In my article on 'the universe must expand' I mentioned a certain Mobius strip (also known as Moebius strip).

The Mobius strip, which is really interesting and thought provoking, can be prepared in a very simple way. What you have to do is, to take a rectangular piece of paper, say about 30 cm x 3 cm. Paint one surface green and the other surface red, for example. Now, obviously, the piece of paper has two surfaces and four sides. Hold the sheet longitudinally (lengthwise) and twist it a little and meet the ends together so that the red surface will meet the green one. Congratulation, you are done!

Now, how many surfaces/sides does it have? Run your finger along one surface and continue. You'll find that there's only one surface and not 2 as our intuition suggests. Now you may trace the line (margin/border) and similarly be prepared for another surprise. You'll end up in the same point you started with. It also has just one border. If that's not enough, cut the strip in half along its length. You wont get 2 strips, do it yourself!

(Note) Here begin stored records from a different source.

First-principles data

At the r²SCAN level, YRh2B6 (space group Immm) shows a formation energy of -0.4 eV/atom.
According to r2SCAN+D4, SiCl2 (space group Cmcm) has a formation energy of -1.1 eV/atom.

DFT results

Cd3HgTe4 (P-43m) | Stillinger-Weber (force field) | volume 34 Å³ per atom
monoclinic ordered Al0.2In0.6Ga0.2P0.6As0.4 (Pm, No. 6) | MACE-MPA-0 (machine-learned potential) | volume 25 Å³ per atom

Doesn't it give the feeling of infiniteness? The recursive pattern gives a pseudo-sense of infinity. A similar topological model called the Klein bottle illustrates this apparent fallacious of infinity. The universe which is infinite (is it?) could be thought of in this perspective.

P.S. The step marked in red may be omitted, it was invoked for sake of lucidity. Please wear your thinking cap for sometime and ask yourself if you could find any similarity of this with the 'infinity'.